5/25/10

The blank space at the center of your script is YOU

After years of reading scripts, I have come to a stark conclusion. Though we are told again and again to "write what we know," many writers just plain suck at writing themselves. It is easy to spot an autobiographical protagonist, even if you know nothing about the writer. That self-representative protagonist is always the dreariest, least compelling, least appealing and least understandable character in the script. Even when the plot requires drama and difficult choices, somehow the self-representative protagonist sails through with little more than mild angst and a furrowed brow that could be mistaken for peevish indigestion.

Is it because we can't bear to inflict harm upon ourselves and therefore allow the characters that represent us to avoid the slings and arrows of outrageous fortune – even though, dear g*d, that makes them dull?

Is it because we are too close to our own issues to understand that the difficult choices in front of us are difficult – or even choices?

Is it because we are so close to our character's issues and they're so freakin' obvious (to us) that they require no identification or explanation, even though they do? They really do.

Whatever the reason, please take warning. If you get back comments that the protagonist seems unlikeable and you love him, or comments that the arc isn't clear even though to you it's the whole point of the script, be aware that you might not be experiencing the script in the same way as anyone else. You might not think your lead character is all that autobiographical, even though he is a twenty-eight year old former fireman with commitment problems, and hey – so are you. Try the following exercise anyway. Write a sample page as if that fireman were the villain – or at least, someone who absolutely, positively isn't you. Change the race, the sex, the hopes, the dreams, anything, everything. Study that new character's motivations closely. You might find they are stronger – and closer to your own unspoken truth – than anything you could have written for yourself.

5/24/10

Cognitive dissonance

I have been uploading the massive 170 CD box of everything Mozart – thanks again, Record Surplus – to my mp3 collection one careful disc at a time over a period of weeks. Why do I believe 170 discs won't overwhelm the collection if I upload them s..l..o..w..l..y instead of all at once? I'm still planning to upload the whole box. It's so well thought out, and so not rational.
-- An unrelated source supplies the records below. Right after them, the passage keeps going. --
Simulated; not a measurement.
{"formula": "In5Sb", "space_group": "Cmmm", "property": "optical response and colour of a metal", "method": {"name": "r²SCAN", "program": "dft", "known_error": "In our tests on 21 metals, its reflectance near 633 nm missed the measured one by 4 percentage points in the median, but by 19 to 28 in copper, TiN and AuAl₂, and in an earlier test by 38 in VN."}, "notes": ["The spectrum is that of independent particles, without local fields or spin–orbit coupling. The free electrons' damping isn't calculated, but taken as 0.1 eV. The transitions between bands are smeared by 0.1 eV, and their lifetimes, which would smooth peaks and dips, are left out.", "A reflectance is a flat surface's at normal incidence, and the colour is that of its mirror reflection in daylight. They and ε are means over polarisations. The film is free-standing and has that mean ε, and the sunlight is AM1.5G. The sphere is far smaller than the wavelength, and a value for a range is a mean over photon energy.", "The lowest plasmon is taken as the first energy at which ε₁ rises through zero with an ε₂ under 2, or under 5 if that zero is sharp. The strongest peak of energy loss can lie far higher. Over 8 eV ε₁ often grazes zero, so the plasmon can be many eV wide, and another zero could have counted. Its energy hasn't been tested against measurement."], "values": {"unscreened_plasma_energy_of_free_electrons_eV": 7.29, "least_unscreened_plasma_energy_over_polarisations_eV": 5.94, "polarisation_of_plasmon_and_onset": "along a", "lowest_plasmon_eV": 11.78, "interband_onset_eV": null, "reflectance_percent": {"450 nm": 85, "550 nm": 86, "633 nm": 85, "650 nm": 85}, "permittivity_at_633_nm": {"ε1": -37, "ε2": 24}, "interband_ε2": {"0.5 eV": 114, "0.75 eV": 83, "1 eV": 72, "1.25 eV": 60, "1.5 eV": 48, "2 eV": 21, "3 eV": 6.2, "5 eV": 1.8}, "plasmonic_quality_−ε1/ε2_at_633_nm": 1.6, "colour_CIELAB": {"L*": 94, "a*": 0, "b*": 0, "C*": 0}, "sunlight_absorbed_by_an_opaque_piece_percent": 15, "daylight_through_a_10_nm_film_percent": 14, "width_of_hyperbolic_range_eV": 0.0, "absorption_of_a_small_sphere_in_water_um2_per_um3": {"400 to 700 nm": 5.6, "700 to 1350 nm": 1.5}, "mean_interband_ε2_from_800_to_2500_nm": 72}, "structure": {"cell": {"a": 3.156, "b": 17.069, "c": 6.094}, "sites": [["In", "2a", 0, 0, 0], ["In", "4i", 0, 0.3321, 0], ["In", "4j", 0, 0.3361, 0.5], ["Sb", "2d", 0, 0, 0.5]], "relaxed_in": "r²SCAN", "starting_structure": "a calculated one from the Alexandria database"}, "ground_state": {"method": "r²SCAN", "program": "dft", "energy_above_hull_meV_per_atom": 87, "magnetic_order": "none"}, "notes_on_the_results": {"notes": ["The free electrons' plasma energy is 7.29 eV (8.2 along a, 5.9 along b and 7.6 along c). The plasmon is given for light polarised along a, where the crystal conducts best. With the transitions between bands, the lowest plasmon lies at 11.78 eV, where that polarisation's ε₁ rises through zero and ε₂, with the free electrons' part, is 0.16.", "For light polarised along a, the ε₂ of the transitions between bands is already over 1 at 0.3 eV, the lowest energy that is looked at, so no onset is given. A clear window, in which it stays under 1 just above the plasmon, is looked for only where the plasmon lies under 5 eV.", "At 633 nm, depending on the polarisation, it reflects 86% along a, 83% along b and 86% along c, a contrast of 3 points.", "The absorption of a small sphere of it in water has no strong, clear peak between 0.5 and 5 eV, but rises to 175 μm² per μm³ by 5 eV. The sphere's plasmon needs ε₁ near −3.5 and a small ε₂.", "The remaining notes are on the crystal's structure and ground state.", "The crystal's relaxation began in space group Amm2 with 6 atoms in the primitive cell, and ended within 0.03 Å of the higher symmetry of space group Cmmm."]}, "run_times": {"this_property": ["r²SCAN single point with independent-particle optics (6 atoms, 360 k-points, 180-point k-mesh for the optics, 88 bands, k·p interpolation between the k-points): 2.2 min on 4 vCPUs (Intel Xeon)."]}}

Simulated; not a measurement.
{"formula": "Zr(HPO4)2·H2O", "space_group": "P2_1/c", "property": "point defect", "of": {"defect": "interstitial H"}, "method": {"name": "r²SCAN+rVV10 supercell at one k-point, searched from several starting structures in PBEsol, corrected for its size, and set against HSE06's band edges", "program": "VASP 6.6.1, with our DFT code for the band edges and the permittivity, and pydefect 0.10.1 for the correction"}, "notes": ["At a charge of −1 this H may instead take a proton from one of the host's O–H bonds and form H₂, as it did in several other hosts in our runs in r²SCAN. The search can miss that form, and it may well be the lower one here. The energy at −1 would then be too high, and so would the level at which that charge sets in, perhaps by about 5% of the band gap.", "Charges from +1 to −1 were calculated, in a supercell of 128 atoms whose images lie 10.3 Å apart. There, at one mean-value k-point, away from Γ, VASP relaxed eleven defect structures with PBEsol, and then, with r²SCAN+rVV10, the best at each charge that the defect held. A relaxation stops, often at its first step in the second functional, once it is predicted to gain under 4 meV more in the first or 8 meV in the second, and that gain is counted. One that runs out of steps may have up to 50 meV left. The size correction (after Kumagai and Oba) uses a static permittivity of 5.5 to 8.4 by axis.", "Only its likeliest places were calculated, so a lower one may have been missed. Only the nearest neighbours are listed, so longer bonds may be left out.", "The remaining notes are on the crystal's structure and ground state.", "The gap in r²SCAN+rVV10 is typically 20 to 30% too narrow, by our tests."], "caution": "Some of these results are doubtful; see the notes after them.", "values": {"stable_charges": null, "transition_levels": null, "formation_energy_with_fermi_level_at_valence_band_top_eV": null, "formation_energy_with_fermi_level_in_mid_gap_eV": null}, "structure": {"cell": {"a": 8.9, "b": 5.168, "c": 16.02, "beta": 111.43}, "sites": [["Zr", "4e", 0.24, 0.2455, 0.487], ["H", "4e", 0.1635, 0.0747, 0.2412], ["H", "4e", 0.2012, 0.6153, 0.2521], ["H", "4e", 0.3114, 0.7207, 0.831], ["H", "4e", 0.4251, 0.7374, 0.7307], ["P", "4e", -0.0044, 0.7452, 0.3827], ["P", "4e", 0.4718, 0.7393, 0.6067], ["O", "4e", 0.0504, 0.0251, 0.4017], ["O", "4e", 0.1025, 0.238, 0.2211], ["O", "4e", 0.1149, 0.1637, 0.0686], ["O", "4e", 0.1405, 0.5631, 0.406], ["O", "4e", 0.2642, 0.7258, 0.766], ["O", "4e", 0.3274, 0.5835, 0.0625], ["O", "4e", 0.3785, 0.1633, 0.4091], ["O", "4e", 0.4324, 0.038, 0.0723], ["O", "4e", 0.482, 0.2466, 0.7896]], "relaxed_in": "r²SCAN+rVV10", "starting_structure": "a calculated one from the Materials Project"}, "ground_state": {"method": "r²SCAN+rVV10", "program": "our DFT code", "energy_above_hull_meV_per_atom": 0, "magnetic_order": "none"}, "notes_on_the_results": {"notes": ["The perfect crystal gains by a distortion that a defect or a carrier set off in another calculation, so it is probably unstable at 0 K, and these numbers are for the undistorted form.", "The band edges are HSE06's, by our DFT code, 6.8 eV apart. Aligned by the mean electrostatic potential, HSE06's valence-band top lies 0.84 eV below r²SCAN+rVV10's, and its conduction-band bottom 0.43 eV above r²SCAN+rVV10's, whose gap is 5.56 eV with the supercell's settings. Unless it is said below, a deep level stays put while those edges move, so its depth changes by that edge's shift.", "The defect's levels aren't settled, since at a charge of +1 a run didn't finish or didn't settle.", "The study goes on without counting those runs of the defect, so none of the numbers below is settled. As the Fermi level rises through the gap, the defect's charge goes from +1 to −1. (+1/−1) lies 4.73 eV above the valence-band top and 2.10 eV below the conduction-band bottom. It takes more than one electron at once (negative U), and there the charge 0 lies 1.08 eV higher. A missing state could only deepen the acceptor level.", "At a charge of +1, it has 2 O at 1.20 Å. At a charge of −1, it has 1 P at 1.42 Å, and 6 H atoms have moved 0.7 to 0.9 Å off their sites.", "Formation energy, not settled: 1.02 eV with the Fermi level in mid-gap (−2.40 eV at the valence-band top and 0.23 eV at the conduction-band bottom), under the conditions of growth that favour the defect most, with a chemical potential, counted from the element at 0 K, of −0.71 eV for H, in equilibrium with H₂ gas at 1000 K and 1 bar. Under the conditions that favour it least, it costs 0.40 eV more. Where the energy is below zero, the defect would form until it had moved the Fermi level. From H₂ gas at 1000 K and 1 bar, whatever else that would form, H⁺ costs −2.40 eV with the Fermi level at the valence-band top.", "At a charge of +1 at least one starting structure didn't settle, or rearranged the whole cell, and is left out.", "The remaining notes are on the crystal's structure and ground state.", "Learned potentials relaxed some other structures of this formula and put them higher, and DFT didn't calculate them, so one may still be lower."], "on_the_method": {"known_error": "This sort of defect wasn't checked systematically, but donors' levels deeper than 0.1 eV were 0.4 eV from measured ones on average, and anion vacancies' 0.6 eV; formation energies were 0.5 eV off for Schottky and Frenkel pairs, nearly all in halides, and a like calculation of neutral oxygen vacancies was 0.8 eV off."}}, "run_times": {"this_property": ["Our DFT code, r²SCAN single point, 2 runs (64 atoms): 8 s (18 k-points) and 14 s (60 k-points) on 16 vCPUs (AMD EPYC).", "Our DFT code, r²SCAN single point with band energies, 3 runs (64 atoms): from 18 s (32 k-points, bands at 4 k-points) to 28 s (18 k-points, bands at 43 k-points) on 16 vCPUs, summing to 67 s.", "Our DFT code, HSE06 single point with band energies (64 atoms, 8 k-points, bands at 1 k-point): 7.8 min on 16 vCPUs (Intel Xeon).", "Our DFT code, r²SCAN DFPT Γ-point phonons, permittivity and Born charges with their ground state (64 atoms, 18 k-points, further k-points of its own for the field's response): 2.4 min on 16 vCPUs (AMD EPYC).", "pydefect, finite-size charge corrections, 12 runs: 2 to 4 s each on 4 vCPUs (AMD EPYC), summing to 33 s.", "Its runs, timed or not, include those on the perfect crystal, and any on an element, but not those behind its hull of competing phases."]}}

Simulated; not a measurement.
{"formula": "Cs2Rb3Br5", "space_group": "C2/m", "property": "point defect", "of": {"defect": "Cs vacancy"}, "method": {"name": "r²SCAN+rVV10 supercell at one k-point, searched from several starting structures in PBEsol, corrected for its size, and set against HSE06's band edges", "program": "VASP 6.6.1, with our DFT code for the band edges and the permittivity, and pydefect 0.10.1 for the correction"}, "notes": ["Charges from +1 to −1 were calculated, in a supercell of 50 atoms whose images lie 12.7 Å apart. There, at one mean-value k-point, away from Γ, VASP relaxed six defect structures with PBEsol, and then, with r²SCAN+rVV10, the best at each charge that the defect held. A relaxation stops, often at its first step in the second functional, once it is predicted to gain under 4 meV more in the first or 8 meV in the second, and that gain is counted. One that runs out of steps may have up to 50 meV left. The size correction (after Kumagai and Oba) uses a static permittivity of 4.7 to 5.9 by axis.", "The remaining notes are on the crystal's structure and ground state.", "The gap of a halide in r²SCAN+rVV10 is typically 25 to 35% too narrow, by our tests."], "caution": "Some of these results are doubtful; see the notes after them.", "structure": {"cell": {"a": 17.857, "b": 4.737, "c": 12.73, "beta": 126.7}, "sites": [["Cs", "4i", 0.17, 0, 0.7689], ["Rb", "2a", 0, 0, 0], ["Rb", "4i", 0.3864, 0, 0.6265], ["Br", "2d", 0, 0.5, 0.5], ["Br", "4i", 0.2076, 0, 0.3034], ["Br", "4i", 0.4027, 0, 0.0834]], "relaxed_in": "r²SCAN+rVV10", "starting_structure": "a calculated one from the Alexandria database"}, "values": {"stable_charges": null, "transition_levels": null, "formation_energy_with_fermi_level_at_valence_band_top_eV": null, "formation_energy_with_fermi_level_in_mid_gap_eV": null}, "ground_state": {"method": "r²SCAN+rVV10", "program": "our DFT code", "energy_above_hull_meV_per_atom": 54, "magnetic_order": "none"}, "notes_on_the_results": {"notes": ["The band edges are HSE06's, by our DFT code, 5.2 eV apart. Aligned by the mean electrostatic potential, HSE06's valence-band top lies 0.46 eV below r²SCAN+rVV10's, and its conduction-band bottom 0.27 eV above r²SCAN+rVV10's, whose gap is 4.47 eV with the supercell's settings. Unless it is said below, a deep level stays put while those edges move, so its depth changes by that edge's shift.", "The defect's levels aren't settled, since at a charge of +1 the whole cell rearranged. Started from the same rearrangement, the perfect supercell gains nothing that matters in PBEsol, so the rearrangement is the defect's own, and reaches too far for this cell.", "The study goes on without counting those runs of the defect, so none of the numbers below is settled. As the Fermi level rises through the gap, the defect's charge goes from 0 to −1. (0/−1) lies 1.60 eV above the valence-band top and 3.59 eV below the conduction-band bottom: its hole traps itself on a pair of Br that were 4.43 Å apart. That comes from the closed shell's own orbital, counted from the band edge, which avoids the self-interaction that spreads such a carrier. This level moves with that edge, so HSE06's shift is no part of its depth.", "At a charge of −1, its 7 nearest Br (at first 3.66 to 3.76 Å away) move about 0.25 Å outwards. At a charge of 0 the defect has the trapped hole. It is shared by two Br, which close from 4.43 to 3.01 Å and hold 54% and 43% of its orbital.", "Formation energy, not settled: 0.62 eV with the Fermi level in mid-gap (1.62 eV at the valence-band top and −1.98 eV at the conduction-band bottom), under the conditions of growth that favour the defect most, with a chemical potential, counted from the element at 0 K, of −3.04 eV for Cs, in equilibrium with Br₂ gas at 1000 K and 1 bar and solid CsBr from the Materials Project. Under the conditions that favour it least, it costs 2.89 eV more. Where the energy is below zero, the defect would form until it had moved the Fermi level. These energies put the crystal 54 meV per atom above its competing phases of other formulas, so it is taken as level with them, which narrows the chemical potentials' range or fixes them.", "At a charge of 0 the defect can capture an electron from the conduction-band bottom, which frees 3.59 eV. Its luminescence isn't settled, since its levels aren't, so these numbers are only for information. The atoms then move, by 14.9 amu^½ Å in mass-weighted distance, and give 1.70 eV to phonons, so the emission peaks at 1.89 eV. Of that relaxation, 0.30 eV is the correction for the cell's size, mostly for the ions' polarisation beyond it. The motion and its forces are only those within the cell. By the forces that set off that motion, the phonons' mean energy is 13 meV, and so the Huang–Rhys factor is 128. That makes the band 0.35 eV wide at half its height in the cold, and 0.71 eV at 300 K. The two states' parabolas cross 0.52 eV up, which is the classical barrier to capture without light. Any error in HSE06's gap passes into these energies.", "At a charge of +1 at least one starting structure didn't settle, or rearranged the whole cell, and is left out.", "These further numbers aren't settled. A state at a charge of +1 isn't counted, since the whole cell rearranged. If it is counted, then by r²SCAN+rVV10's own states, at +1, 0 and −1, without the trapped one, (+1/−1) lies 1.23 eV above the valence-band top."], "on_the_method": {"known_error": "This sort of defect wasn't checked systematically, but donors' levels deeper than 0.1 eV were 0.4 eV from measured ones on average, and anion vacancies' 0.6 eV; formation energies were 0.5 eV off for Schottky and Frenkel pairs, nearly all in halides, and a like calculation of neutral oxygen vacancies was 0.8 eV off."}}, "run_times": {"this_property": ["Our DFT code, r²SCAN single point, 2 runs (10 atoms): 9 s (24 k-points) and 19 s (108 k-points) on 4 vCPUs (Intel Xeon).", "Our DFT code, r²SCAN single point with band energies (10 atoms, 24 k-points, bands at 74 k-points): 11 s on 16 vCPUs (Intel Xeon).", "Our DFT code, r²SCAN single point with band energies, 2 runs (10 atoms): 12 s (24 k-points, bands at 5 k-points) and 12 s (54 k-points, bands at 4 k-points) on 4 vCPUs (Intel Xeon).", "Our DFT code, HSE06 single point (10 atoms, 24 k-points): 62 s on 16 vCPUs (Intel Xeon).", "Our DFT code, r²SCAN DFPT Γ-point phonons, permittivity and Born charges with their ground state (10 atoms, 24 k-points, further k-points of its own for the field's response): 27 s on 16 vCPUs (Intel Xeon).", "pydefect, finite-size charge corrections, 16 runs: 2 to 3 s each on 4 vCPUs (AMD EPYC), summing to 40 s.", "Its runs, timed or not, include those on the perfect crystal, and any on an element, but not those behind its hull of competing phases."]}}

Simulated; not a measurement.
{"formula": "Mg4TeSe2S", "space_group": "P-4m2", "property": "point defect", "of": {"defect": "N on Te's site"}, "method": {"name": "r²SCAN+rVV10 supercell at one k-point, searched from several starting structures in PBEsol, corrected for its size, and set against HSE06's band edges", "program": "VASP 6.6.1, with our DFT code for the band edges and the permittivity, and pydefect 0.10.1 for the correction", "known_error": "Twenty-four acceptors' levels were 0.26 eV from measured ones on average, and mostly too deep; formation energies were 0.5 eV off for Schottky and Frenkel pairs, nearly all in halides, and a like calculation of neutral oxygen vacancies was 0.8 eV off."}, "notes": ["Charges from +1 to −1 were calculated, in a supercell of 48 atoms whose images lie 9.5 Å apart. There, at one mean-value k-point, away from Γ, VASP relaxed eight defect structures with PBEsol, and then, with r²SCAN+rVV10, the best at each charge that the defect held. A relaxation stops, often at its first step in the second functional, once it is predicted to gain under 4 meV more in the first or 8 meV in the second, and that gain is counted. One that runs out of steps may have up to 50 meV left. The size correction (after Kumagai and Oba) uses a static permittivity of 6.8 to 6.9 by axis.", "Only the nearest neighbours are listed, so longer bonds may be left out.", "The remaining notes are on the crystal's structure and ground state.", "The gap in r²SCAN+rVV10 is typically 20 to 30% too narrow, by our tests."], "caution": "Some of these results are doubtful; see the notes after them.", "structure": {"cell": {"a": 4.259, "c": 11.794}, "sites": [["Mg", "2g", 0, 0.5, 0.1467], ["Mg", "2g", 0, 0.5, 0.6077], ["Te", "1a", 0, 0, 0], ["Se", "2f", 0.5, 0.5, 0.2702], ["S", "1d", 0, 0, 0.5]], "relaxed_in": "r²SCAN+rVV10", "starting_structure": "a calculated one, made by putting other elements into a structure from the Materials Project or the Crystallography Open Database and relaxing it with the learned potential PET-OMat"}, "values": {"stable_charges": null, "transition_levels": null, "formation_energy_with_fermi_level_at_valence_band_top_eV": null, "formation_energy_with_fermi_level_in_mid_gap_eV": null}, "ground_state": {"method": "r²SCAN+rVV10", "program": "our DFT code", "energy_above_hull_meV_per_atom": 48, "magnetic_order": "none"}, "notes_on_the_results": {"notes": ["The band edges are HSE06's, by our DFT code, 2.9 eV apart. Aligned by the mean electrostatic potential, HSE06's valence-band top lies 0.30 eV below r²SCAN+rVV10's, and its conduction-band bottom 0.03 eV above r²SCAN+rVV10's, whose gap is 2.53 eV with the supercell's settings. These values leave out spin–orbit coupling, which narrows the ground state's gap by 0.05 eV. Unless it is said below, a deep level stays put while those edges move, so its depth changes by that edge's shift.", "The defect's levels aren't settled, since at a charge of +1 the whole cell rearranged. Started from the same rearrangement, the perfect supercell gains nothing that matters in PBEsol, so the rearrangement is the defect's own, and reaches too far for this cell.", "The study goes on without counting those runs of the defect, so none of the numbers below is settled. That leaves no calculated state at a charge of +1, though one there may be stable. It may lie far lower, so any formation energy below may be far too high, and any charge beyond those that were calculated is a guess. As the Fermi level rises through the gap, the defect's charge goes from 0 to −1. (0/−1) lies 0.52 eV above the valence-band top and 2.34 eV below the conduction-band bottom: its hole traps itself on a pair of Te that were 4.25 Å apart, though it is at the point of spreading. That comes from the closed shell's own orbital, counted from the band edge, which avoids the self-interaction that spreads such a carrier. This level moves with that edge, so HSE06's shift is no part of its depth.", "At a charge of −1, it has 4 Mg at 2.04 Å, where Te had 4 Mg at 2.74 Å, and 4 Mg atoms have moved 0.7 Å towards the defect's site. At a charge of 0 the defect has the trapped hole. It is shared by two Te, which close from 4.25 to 3.48 Å and hold 40% of its orbital each.", "Formation energy, not settled: 1.13 eV with the Fermi level in mid-gap (2.04 eV at the valence-band top and −0.30 eV at the conduction-band bottom), under the conditions of growth that favour the defect most, with chemical potentials, counted from the elements at 0 K, of −1.03 eV for N and −1.14 eV for Te, in equilibrium with N₂ gas at 1000 K and 1 bar, solid MgTe from the Materials Project and solid Mg₃N₂ from the Materials Project. Where the energy is below zero, the defect would form until it had moved the Fermi level. These energies put the crystal 48 meV per atom above its competing phases of other formulas, so it is taken as level with them, which narrows the chemical potentials' range or fixes them.", "At a charge of 0 the defect can capture an electron from the conduction-band bottom, which frees 2.34 eV. Its luminescence isn't settled, since its levels aren't, so these numbers are only for information. The atoms then move, by 6.9 amu^½ Å in mass-weighted distance, and give 1.33 eV to phonons, so the emission peaks at 1.01 eV. Of that relaxation, 0.16 eV is the correction for the cell's size, mostly for the ions' polarisation beyond it. The motion and its forces are only those within the cell. By the forces that set off that motion, the phonons' mean energy is 24 meV, and so the Huang–Rhys factor is 57. That makes the band 0.42 eV wide at half its height in the cold, and 0.64 eV at 300 K. The two states' parabolas cross 0.19 eV up, which is the classical barrier to capture without light. Any error in HSE06's gap passes into these energies.", "At a charge of +1 at least one starting structure didn't settle, or rearranged the whole cell, and is left out.", "These further numbers aren't settled. A state at a charge of +1 isn't counted, since the whole cell rearranged. If it is counted, then by r²SCAN+rVV10's own states, at +1 and −1, without the trapped one, the uncounted state at a charge of +1 misses being stable by 1.30 eV."]}, "run_times": {"this_property": ["Our DFT code, r²SCAN single point, 2 runs (8 atoms): 8 s (50 k-points) and 14 s (196 k-points) on 4 vCPUs (AMD EPYC).", "Our DFT code, r²SCAN single point with band energies, 2 runs (8 atoms, 50 k-points): 8 s (bands at 11 k-points) and 14 s (bands at 41 k-points) on 4 vCPUs (AMD EPYC).", "Our DFT code, HSE06 single point with band energies (8 atoms, 50 k-points, bands at 3 k-points): 52 s on 16 vCPUs (AMD EPYC).", "Our DFT code, r²SCAN single point with band energies (8 atoms, 147 k-points, bands at 4 k-points): 11 s on 4 vCPUs (AMD EPYC).", "Our DFT code, r²SCAN DFPT Γ-point phonons, permittivity and Born charges with their ground state (8 atoms, 100 k-points, further k-points of its own for the field's response): 35 s on 16 vCPUs (AMD EPYC).", "pydefect, finite-size charge corrections, 18 runs: 2 to 4 s each on 4 vCPUs (AMD EPYC), summing to 50 s.", "Its runs, timed or not, include those on the perfect crystal, and any on an element, but not those behind its hull of competing phases."]}}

I'm not sure what this has to do with writing, except as an example that otherwise intelligent people can believe silly things, even when they know the things are silly. Scientists can be superstitious. Insurance agents can play Internet poker. Doctors frequently smoke. It's also an example of what Michael Shurtleff (yes, him again) calls "opposites" – the thorny way most of us fight desperately for the things we need, while also clinging to the things that make the things we need impossible. I love my balanced music collection; yet I can't resist the acquisitive urge to grab all that Mozart, even if that means my shuffle play now includes way too much harpsichord.

I probably don't need a balanced music playlist or 170 CDs of Mozart; I just like the word better. Which reminds me of my cousin's two year old. She recently discovered the word "need" and decided it is always preferable to her previous favorite word, "want." Shurtleff would agree. Need is always a stronger choice. Go for it, kiddo!

5/15/10

What's in a name?

I love this website. It's one of my favorite writing research tools. Few things date a character so indelibly as their name. We all know that certain names become attached to certain eras and certain ages. We live now in the era of Jayden and Emily. Jazz babies lived in the age of Walter and Lillian. Times change. One might want to avoid the obvious first few choices, but about halfway down the site's top twenty list for any birth year, one can find a gem of a name that places a character effortlessly in time.

Though here's an interesting warning: audiences seem to prefer heroes and heroines with names popular in their own era – not in the era when those characters would actually have been born. Stephanie became a HUGE name in the 70s and 80s – remember Saturday Night Fever? But when the character Stephanie in that film would have been born, say in around 1960, the name barely cracked the top 100. Of course, popular characters and actors can catapult otherwise unpopular names to the top themselves. I read an article once that suggested the catalyst of the final switch from masculine to feminine of the name "Kim" came after Kim Novak became a star in 1950s Hitchcock films. Checking the SSA site... hey look, masculine Kim peaked in 1955, then pretty much dropped out of sight. Might be something to that theory.

So yes, you can completely ignore the actual popularity of a name, and create a wild sensation with something unique and different – or something already popular in your era but totally out of place for the actual character. But go forth with a warning. You can succeed ahead of the curve, or right on the curve, but don't ever wind up behind the curve. If you call the present day 30 year old protagonist's mother "Edna," you are waving a giant red flag. You are no longer writing a real person, but rather a character based on an elderly stereotype. Which is to say, not just the character is elderly – the stereotype is as well. Edna peaked in popularity in 1912. Moms in the 1950s may have been called Edna, but I don't want to see any 1950s moms in your present day script. Okay? (Unless you're writing a script about 1950s moms in the present day, and that's a whole other thing.)